What you will do
Using the data below, return the stretch from the line that contains "[DFT-r2SCAN] PtIn2 (Fm-3m): V/N" through the line that contains "[DFT-PBEsol] BrSe15Zn16 (#8), (001)", both included, exactly as it stands and nothing beyond it.
━━━ Supplied records
Simulation summary

[r2SCAN+rVV10] Ca2N2Zn (#139): net spin moment = 0.00 μB/atom
[r2SCAN+rVV10] BMoTi (#63), (150) face: surface formation energy = 3.27 J m⁻²
[DFT-HSE06] M-type lutetium orthotantalate (#15): calculated lowest direct bandgap = 5.91 eV, density = 9.78 g cm⁻³, signed distance to the hull of all other phases (positive above) = 8 meV per atom [observed: LuTaO4 (phase not stated): density = 9.75 g/cm³]
[the study of a defect (r2SCAN+rVV10, against HSE06's band edges)] ordered Cd0.875Zn0.125Te (#216), Na_Cd: defect formation energy at mid-gap under the most favorable growth conditions = 0.56 eV, formation energy of the defect on its preferred site (Fermi level at midgap, most favourable chemical potentials) = 0.56 eV
[RPBE] BaS3Te (#62), (011) face (remark: relaxed again to a volume 12% larger than its try's): H adsorption energy (RPBE) = 0.51 eV
[r2SCANh] GeO48Sn8Ti15 (#5): calculated energy gap = 3.34 eV
[DFT-r2SCAN] Ni3P4Sc2 (#64), (111) face, NM calculation: surface formation energy = 0.90 J m⁻²
[DFT-r2SCAN] PtIn2 (Fm-3m): V/N = 21.9 Å³ per atom [observed: volume = 21.37 Å³/atom (diffraction)]
[HSEsol] Bi11O48PSc12 (#5): calculated energy gap = 2.73 eV
[DFT-r2SCAN] Ag8Zn3Sc4TiF28 (Pm), (12-1) surface: surface formation energy = 0.34 J m⁻²
[DFT-HSE06] Ba3La4O9 (#146): calculated energy gap = 4.38 eV
[r2SCAN+rVV10] Al31Bi16PdSb16 (#5): density = 5.32 g cm⁻³, signed distance to the hull of all other phases (positive above) = 69 meV per atom, cohesive energy (E_coh) = 3.30 eV per atom
[HSE06+D3] Ag2BeS4Sn (#82): net spin moment = 0.00 μB/atom
[DFT-r2SCAN] B2O6PbTi (#148): ΔH_f = -2.58 eV per atom
[DFT-PBEsol] BrSe15Zn16 (#8), (001) face: surface formation energy = 0.29 J m⁻²
[DFT-r2SCAN] Bi16MoO48Y15 (#146) (remark: the magnetic order is undecided): max. atomic moment = 1.71 μ_B, magnetization = 0.03 T, ferromagnetic stabilization energy relative to the lowest competing magnetic order = 0.0 meV per magnetic atom
[DFT-r2SCAN] AlMn3Nb2 (#194): bulk modulus = 113 GPa
[DFT-r2SCAN] ordered Sc0.125Al0.875N (#8), (010) face: surface formation energy = 3.23 J m⁻²
[DFT-r2SCAN] O6Ru2Sr (#162), neutral V_O: vacancy-induced Δμ_tot = 0.00 μ_B
[DFT-r2SCAN] CuORb (#139): V/N = 21.8 Å³ per atom [observed: volume = 22.04 Å³/atom (diffraction)]
[DFT-r2SCAN] TbPdGa (Pnma): ΔH_f = -0.95 eV per atom
[DFT-r2SCAN] Al3CoHf2 (#194): max. atomic moment = 1.20 μ_B, magnetization = 0.21 T, unsigned degree of spin polarisation at E_F = 68 %, ferromagnetic stabilization energy relative to the lowest competing magnetic order = 43 meV per magnetic atom
[a hydrogen-like model (on r2SCAN's band mass)] ordered CdGeAs0.5P1.5 (#5), Ga_Ge (remark: a hydrogen-like estimate): acceptor CTL w.r.t. VBM = 0.02 eV, trap depth of the deepest defect level, relative to the nearest band edge = 0.02 eV
[G₀W₀@r2SCAN (with r2SCAN's spin-orbit coupling added)] B-Ta2O5 (C2/c): calculated min. direct gap (G0W0, incl. SOC) = 5.14 eV, calculated difference between the direct and fundamental band gaps (G0W0+SOC) = 0.17 eV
━━━━━━
Output for this exercise
[DFT-r2SCAN] PtIn2 (Fm-3m): V/N = 21.9 Å³ per atom [observed: volume = 21.37 Å³/atom (diffraction)]
[HSEsol] Bi11O48PSc12 (#5): calculated energy gap = 2.73 eV
[DFT-r2SCAN] Ag8Zn3Sc4TiF28 (Pm), (12-1) surface: surface formation energy = 0.34 J m⁻²
[DFT-HSE06] Ba3La4O9 (#146): calculated energy gap = 4.38 eV
[r2SCAN+rVV10] Al31Bi16PdSb16 (#5): density = 5.32 g cm⁻³, signed distance to the hull of all other phases (positive above) = 69 meV per atom, cohesive energy (E_coh) = 3.30 eV per atom
[HSE06+D3] Ag2BeS4Sn (#82): net spin moment = 0.00 μB/atom
[DFT-r2SCAN] B2O6PbTi (#148): ΔH_f = -2.58 eV per atom
[DFT-PBEsol] BrSe15Zn16 (#8), (001) face: surface formation energy = 0.29 J m⁻²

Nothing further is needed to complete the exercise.